Wikification (document annotation)
- Sample code (in Python)
Part-of-speech tagging
Cosine similarity measure
Neighbourhood subgraph
Concept information

If you use our Wikifier in your work, please cite our paper:

Annotating Documents with Relevant Wikipedia Concepts

Proceedings of the Slovenian Conference on Data Mining and Data Warehouses

Wikification

To call the JSI Wikifier, send a HTTP GET request to a URL of the following form:

http://www.wikifier.org/annotate-article?text=...&lang=...&...

Alternatively, you can send a POST request with a Content-Type of application/x-www-form-urlencoded and pass the parameters (everything after the ? character) in the request body.

The server is currently still in development so it is occasionally down.

The following parameters are supported:

userKey: a 30-character string that uniquely identifies each user (register here to get one).

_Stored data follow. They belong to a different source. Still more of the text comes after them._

ML estimates for known or invented materials (not calculations)

ML-r²SCAN predicts that Y2GaCo4 (Cmmm) has a density ρ of 6.8 g/cc.

ML-r²SCAN gives orthorhombic rubidium rhenium oxide (RbReO4) (Pnma, orthorhombic) a density ρ of 4.8 g/cc.

ML-r²SCAN gives monoclinic intermetallic Ti3Nb2Mo (P21/m, monoclinic) a density ρ of 6.9 g/cc.

ML-r²SCAN predicts that monoclinic thorium indium germanide (Th2InGe2) (C2, monoclinic) has a density ρ of 9 g/cc.

ML-r²SCAN predicts that orthorhombic intermetallic La5Pt6 (Cmmm, orthorhombic) has a density ρ of 11 g/cc.

ML-r²SCAN gives LiSr6Ga6TaO18 (R-3) a density ρ of 5.2 g/cc.

ML-r²SCAN predicts that tetragonal intermetallic IrPd3Zn4 (P4/mmm, tetragonal) has a density ρ of 12 g/cc.

ML-r²SCAN gives hexagonal cesium phosphide (Cs5P3) (P63/mcm, hexagonal) a density ρ of 3.8 g/cc.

Estimates from a network trained on simulations.

ML-r2SCAN+U run on AlV(PO4)2F2 (#2), 300 K finished: LTC along the c-axis = 6.8 W/m·K
ML-r2SCAN shifted to the HSE06 gap run on Rb4CaZnF8 (#44) finished: optical constant n at 589 nm = 1.45
ML-r2SCAN meta-GGA run on RhPtAgBi (#216) finished: lowest bulk plasmon energy = 13.5 eV
ML-r2SCAN meta-GGA run on Li2Mo3S4 (P-1), neutral S vacancy finished: vacancy-induced Δμ_tot = -0.001 Bohr magnetons
ML-r2SCAN+U run on Li3Ho3Ir2O6 (P42/mnm), (110) surface, from the bulk band edges (remark: 4f levels left out) finished: CBM depth below vacuum = 2.23 eV
ML-r2SCAN meta-GGA run on Na3Mg(CO3)2Br (Fd-3) finished: speed of sound (longitudinal) = 5.84 km s⁻¹
ML-r2SCAN meta-GGA run on Fe2CoNi2Pd2 (#125) finished: d(log moment)/d(log volume) = 0.37
ML-r2SCAN meta-GGA run on LiPtIn2 (Fm-3m) finished: −ε_1/ε_2 at 633 nm = 0.03
ML-r2SCAN meta-GGA run on MgLaON (#99) finished: specific heat at constant volume at 298 K = 0.427 J/(g K)
ML-r2SCAN meta-GGA run on Ca3Ni6MgB2 (#166) finished: lowest bulk plasmon energy = 11.4 eV
ML-r2SCAN meta-GGA run on MgHfRh4Zn2 (#123) finished: solar energy absorption of an opaque layer = 42.6 %
ML-r2SCAN+U+rVV10 run on Mn3Cu3NiBr8Cl6 (#1) finished: energy separation to the next valence band of the same spin = 0.047 eV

Crystal & Theory & Remark & Threshold voltage shift [V] \\
\hline
amorphous SiO$_2$/HfO$_2$ with a mixed-oxide dipole layer (75% Ge, 25% Sc) & ML-r2SCAN & a learned potential made the glass; this method failed a lab check; the HfO2 is largely crystalline & -0.074 \\
amorphous SiO$_2$/HfO$_2$ with a mixed-oxide dipole layer (75% Ta, 25% Rb) & ML-r2SCAN & a learned potential made the glass; this method failed a lab check; the HfO2 is largely crystalline & -0.809 \\
amorphous SiO$_2$/HfO$_2$ with a mixed-oxide dipole layer (50% Al, 50% V) & ML-r2SCAN & a learned potential made the glass; this method failed a lab check; the HfO2 is largely crystalline & 0.029 \\
amorphous SiO2/HfO2 with an oxide layer of 50% Ga and 50% Sn & ML-r2SCAN & a learned potential made the glass; this method failed a lab check; the HfO2 is largely crystalline & 0.045 \\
Formula & Method & Remark & Electron barrier [eV] \\
\hline
4H-SiC (0001̄) covered by NbCrN & ML-r²SCAN with HSE06 band edges & this method failed a lab check & 1.49 \\
InP (001) covered by VP & ML-r²SCAN with HSE06 band edges & this method failed a lab check & 0.41 \\
Si (111) covered by Zr₅Ge₃, with Te segregated at the interface & ML-r²SCAN with HSE06 band edges & this method failed a lab check & 0.31 \\
ReO3 on CdSe(0001) & ML-r²SCAN with HSE06 band edges & this method failed a lab check & 0.40 \\
In₂AsP (001) covered by VB₂ & ML-r²SCAN with HSE06 band edges & this method failed a lab check & -0.09 \\
AuGa on SiGe(110) & ML-r²SCAN with HSE06 band edges & this method failed a lab check & 0.87 \\
F-terminated diamond (111) covered by Nb₃Os & ML-r²SCAN with HSE06 band edges & this method failed a lab check & 0.63 \\
AlGaN₂ (101̄0) covered by LaNi₃ & ML-r²SCAN with HSE06 band edges & this method failed a lab check & 2.01 \\
AlGaN₂ (0001̄) covered by Cu & ML-r²SCAN with HSE06 band edges & this method failed a lab check & 2.81 \\
ErSi on H-terminated diamond(111) & ML-r²SCAN with HSE06 band edges & this method failed a lab check; 4f levels left out & 3.87 \\
Ga₂AsP (001) covered by YAg & ML-r²SCAN with HSE06 band edges & this method failed a lab check & 0.69 \\
N-terminated diamond (111) covered by Mo & ML-r²SCAN with HSE06 band edges & this method failed a lab check & 2.82 \\
ZnS (001) covered by Ta₂Ni & ML-r²SCAN with HSE06 band edges & this method failed a lab check & 1.20 \\
SiGe (001) covered by YTe & ML-r²SCAN with HSE06 band edges & this method failed a lab check & 0.54 \\
N-terminated diamond (111) covered by AuSb₂ & ML-r²SCAN with HSE06 band edges & this method failed a lab check & 0.70 \\
Si (001) covered by Mo₂N & ML-r²SCAN with HSE06 band edges & this method failed a lab check & 0.56 \\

formula	space group	case	theory	remark	result
titanium carbide TiC	Fm-3m, no. 225	-	ML-r²SCAN	-	intrinsic resistivity at 300 K 12 μΩ·cm
Ge<sub>10</sub>Sb<sub>6</sub>Te<sub>8</sub>S<sub>76</sub> glass	-	-	ML-r2SCAN+D3	a learned potential made the glass	energy of formation (E<sub>form</sub>) 0.0 eV per atom
magnesium titanium oxide Mg<sub>2</sub>TiO<sub>4</sub>	Fd-3m, no. 227	Mg self-interstitial	an ML model of the study of a defect (r2SCAN, against HSE06's band edges, with one trapped carrier's self-interaction removed)	further charges may be stable	defect formation energy E<sub>f</sub> (E<sub>F</sub> at midgap, most favorable chemical potentials) 0.7 eV
Rb2LiAlBi2	Ibam	-	ML-r2SCAN+rVV10	-	effective mass (holes) 0.7 m_0
barium erbium iodide Ba<sub>2</sub>ErI<sub>7</sub>	P2<sub>1</sub>/c, no. 14	-	ML-HSE06	4f levels left out	estimated bandgap energy 3.9 eV
barium gallium tantalum oxide Ba<sub>2</sub>GaTaO<sub>6</sub>	R-3m, no. 166	O vacancy diffusion, ion charge: -2, path: the easiest	ML-HSE06 on a learned potential's paths	-	E<sub>m</sub> 0.7 eV
titanium chromium phosphide TiCr<sub>5</sub>P<sub>3</sub>	P2<sub>1</sub>/m, no. 11	-	ML-r²SCAN	-	estimated bandgap energy 0.0 eV
45.2La<sub>2</sub>O<sub>3</sub>·28.7Ta<sub>2</sub>O<sub>5</sub>·13.9HfO<sub>2</sub>·12.2MgO glass	-	-	ML-r2SCAN with HSE06's shift	a learned potential made the glass; this method failed a lab check	estimated Tauc band gap 5.2 eV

# Approximate values from a learned model for known or invented materials (not calculations)

With ML-r2SCAN meta-GGA, we obtain for Bi6WO12 (R-3) a high-frequency dielectric constant ε_∞ (r2SCAN) of 6.0.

Task: estimate the ML-r2SCAN+U shifted to the HSE06 gap result for Sr5In3Cl19 (I4/m).
Answer: predicted optical absorption onset relative to Eg 0.172 eV

Task: estimate the ML-r2SCAN shifted to the HSE06 gap result for Sr₃Sc₄O₉ (R3, no. 146).
Answer: reciprocal dispersive power 36.8

Task: estimate the ML-DFT (PBEsol) result for CrGe2 (P6222).
Answer: V/N 13.6 Å3/atom

Q: What does ML-r2SCAN meta-GGA give for Ba₄Sr₂TlSn₂Pt₆ (Pmm2, no. 25)?
A: The luminous transmittance of a 10 nm thick film is 39.1 %.

Q: What does ML-r2SCAN meta-GGA give for NbCoGa (Amm2, no. 38)?
A: The V/N is 14.0 Å3/atom.

Q: What does ML-r2SCAN meta-GGA give for Sr2MnZn3Ge4 (P-4m2)?
A: The cohesive energy (E_coh) is 3.05 eV atom⁻¹.

Q: What does ML-r2SCAN and r2SCAN+rVV10 give for MgGa₂Te₄ (I4̄, no. 82)?
A: The R (below Eg) is 0.219.

Task: estimate the ML-r2SCAN+SOC result for Ba₆Tc₅O₁₅ (C2, no. 5).
Answer: SOC-induced valence-band spin splitting 3.01 meV

Q: What does ML-r2SCAN meta-GGA give for Y₃₂CuTe₁₆P₈Au₇ (Pmn2₁, no. 31)?
A: The Im ε_inter at ħω = 0.75 eV is 26.9.

Task: estimate the ML-r2SCAN meta-GGA result for CaTi₂Zn₂Ag (I4/mmm, no. 139).
Answer: S-wave velocity VS 2.48 km/s

Task: estimate the ML-r2SCAN+U result for AgCeP4O12 (C2/c).
Answer: volume scaling exponent of the magnetic moment 0.02

Q: What does ML-r2SCAN meta-GGA give for Ba₃Be₉Pb₂O₁₆ (R3̄, no. 148)?
A: The vibrational Helmholtz free energy at 298 K is 62 meV per atom.

Task: estimate the ML-r2SCAN meta-GGA result for Sc₁₀In₅S₁₅Cl₃ (C2/m, no. 12).
Answer: effective mass of electrons along the crystallographic c axis 2.48 mₑ

Task: estimate the ML-r2SCAN meta-GGA result for H₄Be₃(PO₄)₃Cl (P4̄3n, no. 218).
Answer: electron polaron effective mass 0.87 mₑ

Task: estimate the ML-r2SCAN meta-GGA result for BaSb2O6 (P-31m).
Answer: average LO phonon energy 49.5 meV

Q: What does ML-r2SCAN meta-GGA give for BaMo6Te8 (R-3)?
A: The Im ε_inter at ħω = 1.5 eV is 6.04.

Q: What does ML-r2SCAN meta-GGA give for As₂Te₂O₉ (Cc, no. 9)?
A: The h⁺ polaron binding energy is 297 meV.

Q: What does ML-r2SCAN+U give for Sr₂KTaO₆ (P1̄, no. 2)?
A: The V/N is 15.4 Å3/atom.

Task: estimate the ML-r2SCAN meta-GGA result for NiSe₂ (Pnnm, no. 58).
Answer: net magnetic moment μ 0.000 Bohr magnetons per atom

Q: What does ML-r2SCAN meta-GGA give for CoGaN (I4/mmm, no. 139)?
A: The cohesive energy (E_coh) is 4.13 eV atom⁻¹.

Q: What does ML-r2SCAN+rVV10 give for Sc₂Bi₃Se₄S (R3̄m, no. 166)?
A: The ħω_p,min is 0.79 eV.

Q: What does ML-r2SCAN meta-GGA give for SrAu2Ga2Sn (P-3m1)?
A: The formation energy with SOC is -0.45 eV atom⁻¹.

Task: estimate the ML-r2SCAN meta-GGA result for a neutral S-site vacancy in Na₂MgGa₄GeS₁₀ (P1̄, no. 2).
Answer: total magnetic moment difference (cell with one vacancy minus perfect cell) -0.005 μB

Q: What does ML-r2SCAN+U give for Ni2LuPdO6 (Fm-3m)?
A: The energy of the lowest non-ferromagnetic order relative to the ferromagnetic state is 7 meV per magnetic atom.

Predictions of a model fitted to DFT (not calculations).

Q: What does ML-r²SCAN give for the (101) surface plane of MoCu (space group Cmmm, orthorhombic)?
A: The electron work function is 4.61 eV.

Q: What does ML-r²SCAN give for the (150) surface of Ba3Pd4In4 (space group Immm)?
A: The electron work function is 2.95 eV.

Task: estimate the ML-r²SCAN result for the (010) surface of Mn15Cr4Se5 (space group Cmm2).
Answer: electron work function 4.09 eV

Q: What does ML-r²SCAN give for the (001) surface plane of Hf₃Y₂Ge₄ (space group P2₁/c, monoclinic)?
A: The electron work function is 3.44 eV.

Estimates, from a fitted model

Columns: ML-estimated bulk modulus [gigapascals]; ML-estimated Debye temperature θ_D [kelvin]; ML-estimated formation enthalpy [eV/atom]
Zn2Co 110 352 -0.10
GaSn<sub>4</sub>S<sub>8</sub> 32 230 -0.55
Zr0.08Te0.92Ge [Cmcm] 36 218 -0.25
YAlSe<sub>3</sub> 38 224 -1.6
K<sub>0.7</sub>Na<sub>1.3</sub>MgC<sub>2</sub>O<sub>6</sub> 60 494 -2.1
Li<sub>2</sub>HgO<sub>2</sub> 53 260 -1.5
Pd<sub>4</sub>Sb<sub>7.1</sub>Sn<sub>4.9</sub> 76 216 -0.34
Cs3P2I9 [P-3m1] 12 111 -0.9
ZnBr 19 158 -1.0
cubic Zn<sub>0.95</sub>Be<sub>0.05</sub>Te [F-43m] 52 229 -0.59
Hf<sub>3</sub>NbFe<sub>8</sub> 180 390 -0.24
Rb<sub>2</sub>Sb<sub>3</sub>Al<sub>2</sub> 23 180 -0.50
Li3Ho2As2N3O14 50 355 -1.8
EuAlNi4 120 330 -0.42
Ti<sub>2</sub>Ir 190 329 -0.67
Al<sub>0.93</sub>Zn<sub>0.07</sub> 75 441 -0.04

This parameter is required.
text: the text of the document that you want to annotate. Use UTF-8 and %-encoding for non-ASCII characters (e.g. text=Beyonc%C3%A9).
lang: the ISO-639 code of the language of the document. Both 2- and 3-letter codes are supported (e.g. en or eng for English, sl or slv for Slovenian, etc.). See also: list of all the languages currently supported by the JSI Wikifier.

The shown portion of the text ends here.